The first page has a HTTP responde code 200, but contains the following:
<meta http-equiv="refresh" content="1; url=http://fave.co/1idiTuz">
which instructs the browser to follow the link. The second resource issues a HTTP responsec code 301 or 302 (redirect) to another resource, where a second soft redirect takes place, this time with Javascript:
<script type="text/javascript">
setTimeout(function () {window.location.replace(\'http://bhphotovideo.com\');}, 2.75 * 1000);
</script>
<noscript>
<meta http-equiv="refresh" content="2.75;http://bhphotovideo.com" />
</noscript>
Unfortunately, you will have to extract the URLs to follow by hand. However, it's not difficult.

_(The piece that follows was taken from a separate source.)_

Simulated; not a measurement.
{"formula": "IrCuGa3", "space_group": "C2/m", "property": "plasma frequency and Fermi velocity", "method": {"name": "r²SCAN", "program": "The DFT code and BoltzTraP2 26.3.1", "known_error": "In our tests on 28 metals, its plasma frequencies missed the measured ones by 13% in the median and were mostly too high, most of all in the magnets Fe and FeSn, at 1.7 and 2.6 times the measured."}, "notes": ["BoltzTraP2 interpolated the bands from 418 irreducible k-points. The sums over the Fermi surface are at 300 K, without spin–orbit coupling. The plasma frequency is Drude's, unscreened. All electrons are taken to have one mean free path λ, which isn't calculated. Correlations that make electrons heavier are left out."], "structure": {"cell": {"a": 12.254, "b": 4.238, "c": 7.201, "beta": 124.46}, "sites": [["Ir", "4i", 0.1727, 0, 0.3374], ["Cu", "4i", 0.3191, 0, 0.1527], ["Ga", "4i", 0.0718, 0, 0.9083], ["Ga", "4i", 0.2602, 0, 0.7581], ["Ga", "4i", 0.4337, 0, 0.6052]], "relaxed_in": "r²SCAN", "starting_structure": "a calculated one from the Alexandria database"}, "values": {"plasma_frequency_eV": 4.4, "rms_fermi_velocity_1e5_m_per_s": 6.86, "resistivity_times_mean_free_path_1e-16_ohm_m2": 18.1, "lowest_plasma_frequency_eV": 3.56, "highest_plasma_frequency_eV": 5.16, "resistivity_times_mean_free_path_along_best_axis_1e-16_ohm_m2": 13.5, "resistivity_times_mean_free_path_along_worst_axis_1e-16_ohm_m2": 28.3}, "ground_state": {"method": "r²SCAN", "program": "dft", "energy_above_hull_meV_per_atom": 58, "magnetic_order": "none"}, "notes_on_the_results": {"notes": ["The plasma frequency is 5.16 eV along b, 4.33 at 5° from [10−1] and 3.56 at 25° from the normal to the ab plane, with a root mean square of 4.40. On their own k-mesh, these sums have 0.24 states per eV and atom at the Fermi level.", "The resistivity times λ is 13.5 × 10⁻¹⁶ Ω m² along b, 17.8 at 5° from [10−1] and 28.3 at 25° from the normal to the ab plane, with a harmonic mean of 18.1."]}, "run_times": {"this_property": ["r²SCAN single point with band energies, 3 runs (10 atoms, 288 k-points): from 9 s (bands at 152 k-points) to 19 s (bands at 320 k-points) on 16 vCPUs (AMD EPYC), summing to 45 s.", "BoltzTraP2, band interpolation and Boltzmann transport, 2 runs (10 atoms, 5 bands): 9 s (152 irreducible k-points) and 10 s (418 irreducible k-points) on 4 vCPUs (AMD EPYC).", "Together these used 13 vCPU-minutes."]}}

Here is the code:
from lxml.html import parse
from urllib import urlopen
from contextlib import closing
def follow(url):
"""Follow both true and soft redirects."""
while True:
with closing(urlopen(url)) as stream:
next = parse(stream).xpath("//meta[@http-equiv = 'refresh']/@content")
if next:
url = next[0].split(";")[1].strip().replace("url=", "")
else:
return stream.geturl()
print follow("http://thetechshowdown.com/Redirect4.php")
I will leave the error handling to you :) also note that this might result in an endless loop if the target page contains a <meta>
tag too. It is not your case, but you could add some sort of checks to prevent that: stop after n
redirects, see if page is redirecting to itself, whichever you think is better.
You will probably need to install the lxml
library.